**TASK DIRECTIONS:**
Return every line of the listing below, unchanged, from its first line to the line holding "Cesium antimony chloride", that line included.

**EXCERPTED DATA:**
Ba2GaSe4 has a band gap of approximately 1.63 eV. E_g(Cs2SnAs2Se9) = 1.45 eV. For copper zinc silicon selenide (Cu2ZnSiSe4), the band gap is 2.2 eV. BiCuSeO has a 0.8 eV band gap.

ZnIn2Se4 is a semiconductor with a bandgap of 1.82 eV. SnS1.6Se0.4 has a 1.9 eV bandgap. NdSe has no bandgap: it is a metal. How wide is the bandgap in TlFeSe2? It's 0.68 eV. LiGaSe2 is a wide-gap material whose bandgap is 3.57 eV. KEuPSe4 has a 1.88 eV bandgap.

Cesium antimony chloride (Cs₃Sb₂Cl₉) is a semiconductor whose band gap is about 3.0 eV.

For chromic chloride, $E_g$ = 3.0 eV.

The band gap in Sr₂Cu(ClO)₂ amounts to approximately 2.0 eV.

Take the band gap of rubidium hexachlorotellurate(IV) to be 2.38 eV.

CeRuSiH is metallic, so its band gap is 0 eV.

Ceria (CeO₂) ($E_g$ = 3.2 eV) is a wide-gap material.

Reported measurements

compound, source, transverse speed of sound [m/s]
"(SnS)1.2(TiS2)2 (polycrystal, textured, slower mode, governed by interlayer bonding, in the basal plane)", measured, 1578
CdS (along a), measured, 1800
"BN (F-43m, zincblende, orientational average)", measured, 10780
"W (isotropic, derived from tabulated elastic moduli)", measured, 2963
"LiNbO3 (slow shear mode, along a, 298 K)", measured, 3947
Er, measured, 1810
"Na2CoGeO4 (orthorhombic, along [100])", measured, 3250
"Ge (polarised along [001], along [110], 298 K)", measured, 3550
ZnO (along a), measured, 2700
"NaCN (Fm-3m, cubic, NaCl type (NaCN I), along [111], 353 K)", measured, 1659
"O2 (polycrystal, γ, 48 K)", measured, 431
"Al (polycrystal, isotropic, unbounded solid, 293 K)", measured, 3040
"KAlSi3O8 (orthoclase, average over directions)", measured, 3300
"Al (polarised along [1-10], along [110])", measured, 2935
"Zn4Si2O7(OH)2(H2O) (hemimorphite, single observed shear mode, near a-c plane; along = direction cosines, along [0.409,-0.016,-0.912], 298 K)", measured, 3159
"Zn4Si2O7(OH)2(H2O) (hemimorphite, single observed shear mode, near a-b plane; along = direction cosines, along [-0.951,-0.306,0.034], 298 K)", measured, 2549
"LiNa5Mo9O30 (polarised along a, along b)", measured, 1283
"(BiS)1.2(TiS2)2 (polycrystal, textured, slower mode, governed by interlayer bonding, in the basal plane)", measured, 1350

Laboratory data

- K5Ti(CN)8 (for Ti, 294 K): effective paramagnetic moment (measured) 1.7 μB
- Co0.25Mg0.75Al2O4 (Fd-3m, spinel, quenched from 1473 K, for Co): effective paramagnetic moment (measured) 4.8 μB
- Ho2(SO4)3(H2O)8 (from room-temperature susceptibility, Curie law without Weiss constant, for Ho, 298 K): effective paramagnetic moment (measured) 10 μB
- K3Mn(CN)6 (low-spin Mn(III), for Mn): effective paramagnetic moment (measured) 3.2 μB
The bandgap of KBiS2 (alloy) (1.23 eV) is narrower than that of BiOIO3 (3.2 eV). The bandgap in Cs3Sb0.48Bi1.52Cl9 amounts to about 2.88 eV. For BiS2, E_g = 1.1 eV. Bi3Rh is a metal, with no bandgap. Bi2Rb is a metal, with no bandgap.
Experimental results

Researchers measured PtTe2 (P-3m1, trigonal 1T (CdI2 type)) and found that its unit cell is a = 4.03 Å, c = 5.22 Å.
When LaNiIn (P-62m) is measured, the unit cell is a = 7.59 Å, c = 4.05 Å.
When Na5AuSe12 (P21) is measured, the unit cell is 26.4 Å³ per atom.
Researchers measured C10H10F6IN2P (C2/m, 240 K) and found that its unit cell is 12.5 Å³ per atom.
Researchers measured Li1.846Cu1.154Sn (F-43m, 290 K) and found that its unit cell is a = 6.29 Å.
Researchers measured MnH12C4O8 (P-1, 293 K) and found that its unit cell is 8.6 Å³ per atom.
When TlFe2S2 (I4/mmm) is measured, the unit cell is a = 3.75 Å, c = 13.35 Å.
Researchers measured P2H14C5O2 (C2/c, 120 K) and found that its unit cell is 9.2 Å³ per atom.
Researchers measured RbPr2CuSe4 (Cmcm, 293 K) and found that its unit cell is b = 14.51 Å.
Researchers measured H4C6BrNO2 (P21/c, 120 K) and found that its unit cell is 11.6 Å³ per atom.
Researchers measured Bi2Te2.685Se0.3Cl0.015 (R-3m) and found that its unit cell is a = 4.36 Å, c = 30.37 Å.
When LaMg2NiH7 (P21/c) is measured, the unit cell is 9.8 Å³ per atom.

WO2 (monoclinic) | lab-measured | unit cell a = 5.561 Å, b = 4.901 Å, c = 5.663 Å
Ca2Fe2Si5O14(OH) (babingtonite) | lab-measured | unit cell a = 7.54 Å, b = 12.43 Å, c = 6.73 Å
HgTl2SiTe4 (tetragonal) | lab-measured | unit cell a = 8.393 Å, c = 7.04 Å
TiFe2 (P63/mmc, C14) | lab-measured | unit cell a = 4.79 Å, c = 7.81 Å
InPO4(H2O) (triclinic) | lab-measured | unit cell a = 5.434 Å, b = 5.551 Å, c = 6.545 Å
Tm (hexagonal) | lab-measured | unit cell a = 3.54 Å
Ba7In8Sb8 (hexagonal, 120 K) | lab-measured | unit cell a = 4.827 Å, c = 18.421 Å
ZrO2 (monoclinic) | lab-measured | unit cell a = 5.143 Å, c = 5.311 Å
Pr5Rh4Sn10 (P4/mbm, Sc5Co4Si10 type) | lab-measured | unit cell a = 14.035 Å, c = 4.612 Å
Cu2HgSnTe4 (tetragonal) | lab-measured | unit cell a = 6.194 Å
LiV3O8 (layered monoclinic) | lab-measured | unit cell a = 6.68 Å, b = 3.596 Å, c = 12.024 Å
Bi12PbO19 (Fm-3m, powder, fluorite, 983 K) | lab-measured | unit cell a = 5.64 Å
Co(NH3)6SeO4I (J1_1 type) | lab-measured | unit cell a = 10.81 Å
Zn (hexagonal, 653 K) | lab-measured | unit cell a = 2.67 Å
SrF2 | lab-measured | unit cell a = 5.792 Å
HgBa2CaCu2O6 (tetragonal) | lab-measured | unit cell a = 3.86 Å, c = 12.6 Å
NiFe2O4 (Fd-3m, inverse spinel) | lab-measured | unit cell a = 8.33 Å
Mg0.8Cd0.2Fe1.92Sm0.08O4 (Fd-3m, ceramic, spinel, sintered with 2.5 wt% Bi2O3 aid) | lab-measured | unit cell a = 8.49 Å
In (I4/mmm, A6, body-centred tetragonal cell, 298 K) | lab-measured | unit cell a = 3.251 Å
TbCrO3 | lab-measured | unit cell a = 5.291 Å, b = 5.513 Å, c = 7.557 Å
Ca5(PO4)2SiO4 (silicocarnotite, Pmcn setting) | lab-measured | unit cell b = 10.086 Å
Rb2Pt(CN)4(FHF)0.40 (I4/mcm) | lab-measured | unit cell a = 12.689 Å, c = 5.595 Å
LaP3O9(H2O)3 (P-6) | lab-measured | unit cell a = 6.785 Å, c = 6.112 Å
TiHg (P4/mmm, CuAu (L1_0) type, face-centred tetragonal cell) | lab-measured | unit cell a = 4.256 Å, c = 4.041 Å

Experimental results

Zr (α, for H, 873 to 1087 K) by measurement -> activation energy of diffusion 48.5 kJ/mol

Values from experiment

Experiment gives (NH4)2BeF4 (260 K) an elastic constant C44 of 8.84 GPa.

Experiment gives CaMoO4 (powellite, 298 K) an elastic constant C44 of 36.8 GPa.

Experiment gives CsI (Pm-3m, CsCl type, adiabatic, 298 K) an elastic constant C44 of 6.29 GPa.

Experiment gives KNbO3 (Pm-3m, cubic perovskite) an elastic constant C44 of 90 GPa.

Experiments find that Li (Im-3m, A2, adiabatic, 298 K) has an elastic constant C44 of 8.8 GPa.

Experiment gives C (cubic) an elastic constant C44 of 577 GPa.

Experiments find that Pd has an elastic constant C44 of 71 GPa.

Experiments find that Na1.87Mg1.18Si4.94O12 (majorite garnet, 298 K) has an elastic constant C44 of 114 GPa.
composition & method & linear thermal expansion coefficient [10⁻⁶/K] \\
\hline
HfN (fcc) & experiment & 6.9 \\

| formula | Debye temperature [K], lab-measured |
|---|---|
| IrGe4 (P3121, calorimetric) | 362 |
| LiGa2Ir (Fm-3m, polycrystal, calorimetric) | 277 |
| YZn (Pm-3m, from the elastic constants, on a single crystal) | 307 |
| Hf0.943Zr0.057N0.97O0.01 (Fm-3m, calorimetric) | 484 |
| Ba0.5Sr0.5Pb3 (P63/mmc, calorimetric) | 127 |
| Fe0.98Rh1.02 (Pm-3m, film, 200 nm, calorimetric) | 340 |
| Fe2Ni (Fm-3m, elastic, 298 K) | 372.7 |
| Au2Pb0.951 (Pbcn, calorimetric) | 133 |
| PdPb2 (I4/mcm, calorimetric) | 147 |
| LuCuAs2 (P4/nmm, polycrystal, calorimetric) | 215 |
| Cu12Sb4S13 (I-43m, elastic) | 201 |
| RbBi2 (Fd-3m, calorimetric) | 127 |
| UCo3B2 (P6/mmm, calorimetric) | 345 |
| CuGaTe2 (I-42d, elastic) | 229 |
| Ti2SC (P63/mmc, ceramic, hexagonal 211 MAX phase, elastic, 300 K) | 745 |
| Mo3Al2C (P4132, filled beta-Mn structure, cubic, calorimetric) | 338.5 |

**WORKED SOLUTION:**
Ba2GaSe4 has a band gap of approximately 1.63 eV. E_g(Cs2SnAs2Se9) = 1.45 eV. For copper zinc silicon selenide (Cu2ZnSiSe4), the band gap is 2.2 eV. BiCuSeO has a 0.8 eV band gap.

ZnIn2Se4 is a semiconductor with a bandgap of 1.82 eV. SnS1.6Se0.4 has a 1.9 eV bandgap. NdSe has no bandgap: it is a metal. How wide is the bandgap in TlFeSe2? It's 0.68 eV. LiGaSe2 is a wide-gap material whose bandgap is 3.57 eV. KEuPSe4 has a 1.88 eV bandgap.

Cesium antimony chloride (Cs₃Sb₂Cl₉) is a semiconductor whose band gap is about 3.0 eV.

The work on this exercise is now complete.